Whether you are trying to make single-ended analog readings or differential analog readings (if your device permits) you need to make sure that the voltage on each channel with respect to ground is still within the common mode limits. When measuring parameters other than voltage, or voltages too big or too small for a particular LabJack, some sort of sensor or transducer is required to produce the proper voltage signal. Examples are a temperature sensor, amplifier, resistive voltage divider, or perhaps a combination of such things.

Notable piece of information: Our U6 devices feature Fully-Differential Inputs that output calibrated voltage readings.


When connecting a LabJack (or any measuring device) to a signal source, it must be considered what impact the measuring device will have on the signal. The main consideration is whether the currents going into or out of the device's analog input will cause noticeable voltage errors due to the impedance of the source. To maintain consistent results reference the appropriate device's datasheet (see below) or Users Guide Appendix A for the recommended maximum source impedance. Our devices have relatively high input impedance. However, in some very low current applications problems may arise.

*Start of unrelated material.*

0.030146], [0.0, 0.0, 8.00757], [-0.021155, 0.019464, 16.006189], [2.8415, 2.8415, 8.00757], [2.832305, 2.839835, 16.003925], [-0.029174, -0.003714, 4.026818], [0.0, 0.0, 12.011355], [0.018458, 0.034283, 19.974288], [2.866324, 2.833534, 4.026132], [2.8415, 2.8415, 12.011355], [2.745265, 2.819605, 19.986552], [2.837267, 5.452474, 1.954534], [2.902697, 5.421888, 10.009463], [2.861785, 5.420336, 18.037679], [5.651869, 2.605388, 1.952702], [5.621803, 2.580388, 10.009463], [5.581317, 2.630012, 18.096415], [2.768487, 0.256116, 5.993239], [2.780303, 0.261112, 14.013248], [0.069459, 3.098486, 5.997394], [0.061197, 3.102612, 14.013248], [-0.09242, 3.113049, 22.023541], [1.402278, 1.43324, 23.89961], [1.420887, 1.420616, 31.971185], [1.416932, 1.442564, 39.922121], [4.293885, 1.417772, 24.093766], [4.262387, 1.420884, 31.970455], [4.255968, 1.444307, 39.933465], [4.04035, 1.32874, 48.278992], [1.404582, 4.197447, 23.900852], [1.420613, 4.262116, 31.971185], [1.417415, 4.282994, 39.920888], [4.276401, 4.239988, 24.137224], [4.262113, 4.262384, 31.970455], [4.256096, 4.281555, 39.931614], [4.389367, 4.079052, 48.290094], [5.767754, -0.026379, 26.015834], [5.682935, 0.000105, 33.960821], [5.701242, 0.008827, 41.905619], [2.802016, 2.807959, 26.013774], [2.841565, 2.841605, 33.960821], [2.820702, 2.85507, 41.921118], [1.431852, 1.401839, 28.020465], [1.420887, 1.420616, 35.950456], [1.423868, 1.430598, 43.934601], [4.282275, 1.399517, 27.979438], [4.262387, 1.420884, 35.951186], [4.267297, 1.43793, 43.8614], [1.439555, 4.242252, 28.017074], [1.420613, 4.262116, 35.950456], [1.433339, 4.26551, 43.935851], [4.27041, 4.244079, 27.979042], [4.262113, 4.262384, 35.951186], [4.256936, 4.268983, 43.861775], [-0.181489, 5.508616, 22.116712], [-0.000465, 5.669931, 29.983847], [6.5e-05, 5.682895, 37.940822], [-0.105862, 5.687688, 45.847142], [2.858437, 2.829146, 29.983939], [2.841435, 2.841395, 37.940822], [2.964397, 2.851748, 45.929565], [-0.009551, 0.101396, 24.022104], [0.0, 0.0, 31.97082], [0.025444, -0.033544, 39.932299], [2.861952, 2.931368, 24.016449], [2.8415, 2.8415, 31.97082], [2.863885, 2.809041, 39.926602], [2.779233, 2.831025, 0.02238], [0.004546, 0.068462, 27.999974], [0.0, 0.0, 35.950821], [0.003788, 0.096778, 43.91003], [2.837577, 2.909378, 27.998796], [2.8415, 2.8415, 35.950821], [2.860883, 2.934759, 43.89841], [2.847515, 5.720476, 26.028438], [2.841745, 5.682567, 33.960821], [2.848304, 5.705569, 41.907696], [5.696028, 2.881011, 26.037852], [5.682755, 2.841067, 33.960821], [5.695404, 2.864429, 41.907464], [2.841884, 0.08636, 22.053606], [2.846473, 0.014795, 29.991796], [2.841255, 0.000433, 37.940822], [2.842794, 0.063999, 45.846349], [0.001221, 2.856547, 29.991749], [0.000245, 2.841933, 37.940822], [-0.001279, 2.902864, 45.843205]]}}, "run_times": ["r²SCAN relaxation of a strained layer in the DFT code, 4 runs (20 atoms): 31 to 78 s each on 16 vCPUs (Intel Xeon).", "r²SCAN bands and permittivity of a strained layer in the DFT code, 2 runs (20 atoms): 42 to 79 s each on 16 vCPUs (AMD EPYC, Intel Xeon).", "r²SCAN, HSE06, dielectric-dependent hybrid and spin–orbit levels of a strained layer in the DFT code, 2 runs (20 atoms): 84 to 320 s each on 16 vCPUs (AMD EPYC, Intel Xeon).", "r²SCAN relaxation of the superlattice (120 atoms): 359 s on 16 vCPUs (Intel Xeon)."]}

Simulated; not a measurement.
{"formula": "Ca4Bi2O9", "space_group": "P-3c1", "property": "Seebeck coefficient against doping and temperature", "of": {"carriers": "electrons"}, "method": {"name": "Boltzmann equation at a constant relaxation time, on r²SCAN's bands with spin–orbit coupling", "program": "The DFT code and BoltzTraP2 26.3.1", "known_error": "In our only tests with gaps over 1 eV in r²SCAN, on three oxides and TiCoSb, whose gaps reach 2.2 eV, it fell short of all 14 measured coefficients, typically by a third."}, "notes": ["BoltzTraP2 interpolated the bands from 57 k-points that symmetry leaves distinct, and misses further points near the edges by about 4 meV.", "Each mass is that of one parabolic band with as many electrons and the same conductivity or Seebeck coefficient.", "The values without an axis are for grains of all orientations side by side.", "While one sign of carrier conducts, the coefficient depends on how the relaxation time changes with energy, and not on its length. The second set of values has scattering in proportion to the density of states, which in doped crystals missed measurements by more, nearly always falling short, and sometimes had the wrong sign.", "The highest power factor is sought among the dopings of 10¹⁷ to 10²¹ per cm³ that give the coefficient the carriers' own sign, and leave the Fermi level within 0.5 eV of the gap.", "Doping only moves the Fermi level in the static crystal's bands, which is crude at 10²¹ per cm³. Phonon drag and polarons are left out, and whether the crystal can be so doped or so heated isn't calculated.", "The remaining notes are on the crystal's structure and ground state.", "The gap in r²SCAN is typically 20 to 30% too narrow, by our tests."], "values": {"net_doping_per_cm3": [1e+18, 1e+19, 1e+20, 1e+21], "seebeck_coefficient_microvolt_per_K": {"300 K": [-407, -218, -75, -11], "600 K": [-502, -307, -131, -22], "900 K": [-556, -359, -173, -36]}, "seebeck_coefficient_with_scattering_by_density_of_states_microvolt_per_K": {"300 K": [-350, -166, -44, 26], "600 K": [-443, -249, -80, 39], "900 K": [-495, -298, -114, 34]}, "seebeck_coefficient_by_axis_microvolt_per_K": {"a": {"300 K": [-407, -217, -71, -12], "600 K": [-499, -303, -128, -24], "900 K": [-554, -357, -173, -38]}, "c": {"300 K": [-408, -220, -84, -8], "600 K": [-509, -314, -136, -16], "900 K": [-560, -363, -174, -30]}}, "conductivity_over_relaxation_time_1e18_per_ohm_m_s": {"300 K": [0.052, 0.51, 4.6, 21], "600 K": [0.047, 0.47, 4.3, 19], "900 K": [0.041, 0.4, 3.7, 17]}, "conductivity_over_relaxation_time_by_axis_1e18_per_ohm_m_s": {"a": {"300 K": [0.053, 0.52, 4.6, 21], "600 K": [0.048, 0.47, 4.2, 20], "900 K": [0.041, 0.4, 3.6, 17]}, "c": {"300 K": [0.049, 0.48, 4.7, 21], "600 K": [0.046, 0.46, 4.4, 19], "900 K": [0.041, 0.41, 3.8, 17]}}, "fermi_level_above_the_conduction_band_bottom_eV": {"300 K": [-0.06, 0.01, 0.14, 0.46], "600 K": [-0.17, -0.05, 0.12, 0.44], "900 K": [-0.32, -0.13, 0.08, 0.4]}, "conductivity_mass_in_electron_masses": {"300 K": [0.54, 0.55, 0.61, 1.3], "600 K": [0.6, 0.61, 0.66, 1.5], "900 K": [0.69, 0.7, 0.77, 1.7]}, "seebeck_mass_in_electron_masses": {"300 K": [0.51, 0.52, 0.56, 0.35], "600 K": [0.54, 0.54, 0.54, 0.36], "900 K": [0.54, 0.54, 0.55, 0.4]}, "highest_power_factor_over_relaxation_time_1e10_W_per_m_K2_s": {"300 K": 2.9, "600 K": 7.4, "900 K": 11}, "doping_at_that_power_factor_per_cm3": {"300 K": 4e+19, "600 K": 8e+19, "900 K": 1e+20}, "seebeck_coefficient_at_that_power_factor_microvolt_per_K": {"300 K": -127, "600 K": -149, "900 K": -165}, "gap_of_these_bands_eV": 2.12}, "structure": {"cell": {"a": 5.753, "c": 15.122}, "sites": [["Ca", "4d", "1/3", "2/3", 0.0227], ["Ca", "4d", "1/3", "2/3", 0.3075], ["Bi", "4c", 0, 0, 0.1451], ["O", "6f", 0.2689, 0, 0.25], ["O", "12g", 0.0387, 0.3432, 0.9125]], "relaxed_in": "r²SCAN", "starting_structure": "a calculated one from the Alexandria database"}, "ground_state": {"method": "r²SCAN", "program": "dft", "energy_above_hull_meV_per_atom": 7, "magnetic_order": "none"}, "notes_on_the_results": {"notes": ["The bands have a gap of 2.12 eV, against a gap of 2.09 eV without spin–orbit coupling.", "Within 0.3 eV of their bottom, the conduction bands have minima at Γ (one valley).", "The remaining notes are on the crystal's structure and ground state.", "The crystal lies 7 meV per atom above another structure of this formula, one built by analogy with a form of Ca₄Nb₂O₉, in space group P2_1/c."]}, "run_times": {"this_property": ["r²SCAN+SOC single point with band energies, 2 runs (30 atoms, 36 k-points): 89 s (bands at 19 k-points) and 1.7 min (bands at 6 k-points) on 4 vCPUs.", "r²SCAN+SOC single point with band energies (30 atoms, 36 k-points, bands at 72 k-points): 89 s on 16 vCPUs (AMD EPYC).", "BoltzTraP2, band interpolation and Boltzmann transport (30 atoms, 33 bands, 57 irreducible k-points): 6 s on 4 vCPUs (AMD EPYC).", "BoltzTraP2, band interpolation and search for valleys (30 atoms, 33 bands, 57 irreducible k-points): 3 s on 4 vCPUs (AMD EPYC).", "Together these used 37 vCPU-minutes."]}}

Resolution (and Accuracy):

Each LabJack device has its own specifications regarding how precise and accurate they are. Please refer to the relevant LabJack datasheet (see below) or Appendix A for more information.

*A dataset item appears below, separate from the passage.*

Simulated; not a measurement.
{"formula": "Ba3InAl2O8", "space_group": "C2/m", "property": "refractive index and optical absorption", "method": {"name": "r²SCAN by independent particles, moved to HSE06's gap, without excitons, local fields, phonons or spin–orbit coupling", "program": "dft", "known_error": "We have no test on magnets, and in our tests on 54 other crystals with direct gaps over 1.2 eV, it missed the refractive index measured below the gap by 3% on average."}, "notes": ["In a magnet one shift for all transitions is crude, and those within an ion's own shell, which colour many such crystals, are missing.", "Spin–orbit coupling, which is left out, may change the gap and this spectrum.", "The onsets share the error of HSE06's gap. We have no test on such magnets, and in our tests on 44 magnetic insulators of 3d metals HSE06 missed the measured gap by 0.7 eV on average.", "Coordinates of k are in the reciprocal axes of the conventional cell.", "The remaining notes are on the crystal's structure and ground state.", "Where the moments lie on non-metals, the gap in r²SCAN can be far narrower than a hybrid functional's.", "r²SCAN can choose the wrong magnetic order, or give one to a crystal that really has none."], "caution": "The crystal's structure or ground state is in some doubt; see the notes after the results.", "structure": {"cell": {"a": 10.044, "b": 5.758, "c": 7.405, "beta": 93.69}, "sites": [["Ba", "2a", 0, 0, 0], ["Ba", "4i", 0.3322, 0, 0.3339], ["In", "2c", 0, 0, 0.5], ["Al", "4i", 0.3415, 0, 0.7649], ["O", "4i", 0.1683, 0, 0.7114], ["O", "4i", 0.3811, 0, 0], ["O", "8j", 0.0915, 0.2537, 0.3353]], "relaxed_in": "r²SCAN", "starting_structure": "a calculated one from the Alexandria database"}, "values": {"refractive_index_at_long_wavelengths": 1.91, "electronic_permittivity": 3.67, "refractive_index_at_589_nm": 2.07, "refractive_index_at_589_nm_by_polarisation": {"along b": 1.84, "at 15° from c": 1.93, "at 18° from a": 2.41}, "birefringence_at_long_wavelengths": 0.266, "birefringence_at_589_nm": 0.573, "abbe_number": null, "onset_of_direct_absorption_at_1_per_μm_eV": 2.44, "onset_above_band_gap_eV": 0.14, "onset_of_direct_absorption_at_10_per_μm_eV": 2.53, "direct_absorption_at_589_nm_per_μm": 0, "efficiency_of_an_ideal_solar_cell_0.5_μm_thick_by_direct_absorption_percent": 12.8}, "ground_state": {"method": "r²SCAN", "program": "dft", "energy_above_hull_meV_per_atom": 70, "magnetic_order": "ferromagnetic", "kind_of_order_is_decided_in_this_method": false}, "notes_on_the_results": {"notes": ["Every transition is moved up by 1.12 eV, which makes the least direct gap 2.42 eV, as in HSE06. The band gap in HSE06 is 2.31 eV, and without phonons nothing is absorbed between the two.", "The transition across r²SCAN's least direct gap, at the zone-boundary point k = (1, 0, 0), is forbidden or nearly so: its Kane energy 2|p|²/m is under 0.01 eV. No transition at that point up to 3.0 eV higher has a mean Kane energy of 1 eV.", "Some polarisation reaches 1 per μm at 2.43 eV, and at 2.63 eV all of them do, a spread of 0.20 eV. The first polarisation lies at 28° from a and the last along b, 90° apart.", "Up to 9 eV, the mean ε₂, smoothed by 0.1 eV, has a peak of 2.4 at 2.7 eV.", "The mean index rises by 0.3507 from 656 to 486 nm, for an Abbe number of 3.1, which doesn't count, since the crystal absorbs at or near those wavelengths.", "Sunlight (AM1.5G) offers 8.8 mA/cm² above the band gap of 2.31 eV, of which a film 500 nm thick on a mirror, with no reflection at its front, absorbs 7.0 by direct transitions. With only the radiative loss of a perfect absorber with that gap, a film's efficiency would be 12.8%.", "The remaining notes are on the crystal's structure and ground state.", "The crystal's relaxation began in space group P-3m1 with 14 atoms in the primitive cell, and didn't keep that symmetry.", "The magnetic order is undecided, since the lowest states are too close to rank with confidence.", "The gap depends on the order: in r²SCAN and on the same k-points, another state, with opposed spins and no net moment, has a gap that is 0.09 eV wider."]}, "run_times": {"this_property": ["HSE06 single point with band energies (14 atoms, 36 k-points, bands at 6 k-points, spin-polarised): 26 s on 16 vCPUs (AMD EPYC).", "r²SCAN single point with independent-particle optics (14 atoms, 180 k-points, 90-point k-mesh for the optics, 109 bands, k·p interpolation between the k-points, spin-polarised): 33 s on 16 vCPUs (AMD EPYC).", "r²SCAN single point with independent-particle optics (14 atoms, 180 k-points, 1 k-point for the optics, 34 empty bands, spin-polarised): 25 s on 16 vCPUs (Intel Xeon).", "Together these used 22 vCPU-minutes."]}}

Speed is an important attribute when trying to acquire analog signals. If you are trying to read steady state signals (constant voltages like those given by potentiometers) its fairly straight forward. However, if you are trying to read and interpret a waveform it is much more complicated. Some of the information needed is the frequency, amplitude, offset, and a knowledge of what you expect to see (its shape). Answers to these questions will help decide how fast you need to collect data points and determine how complicated your code will need to be. Our LabJack devices have two general data acquisition modes, normal mode (command and response) and streaming mode (configuration and listening, a periodic bulk transfer of data). It is also important to consider how many channels you are expecting to read and if you are trying to read them simultaneously. Most of our devices use dedicated ADCs with analog MUXs to switch between input channels (Very common in the world of electronics). This means that there is a delay in-between "multiple channel reads" called scan rate.

Important Links:

Analog Input pages:
Useful for finding device specific information and their capabilities
Appendix A in the Datasheets:
Useful for device specifications and reference numbers


Robert W. Welch's picture

I am trying to upgade teh DAQ system from a circa 1960's piece of test equipment for a client of mine. I am using a U6 Pro to log J type TCs that will only be used in the 250 - 350 degrees F range. I am uncertain how to construct the scaling equations to provide the temperatures in degrees C and have read the section on Scaling Equation but can't quite figure it out. The NIST website lists 250F (121.11C) at 6.425 mV, and 350F (176.66C) at 9.535 mV, giving 55.978 x 10^-6 V / degree C for the range. Is the equation: y=TCVoltsToTemp[J:c:55.978*a-642.5] correct? And do I need to subtract the initial voltage offset from the c: channel? Appreciate any help you could provide. So far the U6 Pro is the right DAQ system for this equipment.  I will have additional questions on reading the strain responses taken from an oscillating sensor at 1.67 cps.



labjack support's picture

Start by going through the U6 Thermocouple Tutorial and let us know if that does not clear up your questions:

You are calling the special thermocouple conversion function provided by the UD library.  This TCVoltsToTemp function is documented in Section 4.2.15 of the U6 Datasheet.  You pass in the thermocouple type, thermocouple voltage, and cold junction temperature in degrees K, and the function outputs the temperature of the remote end of the thermocouple in degrees K.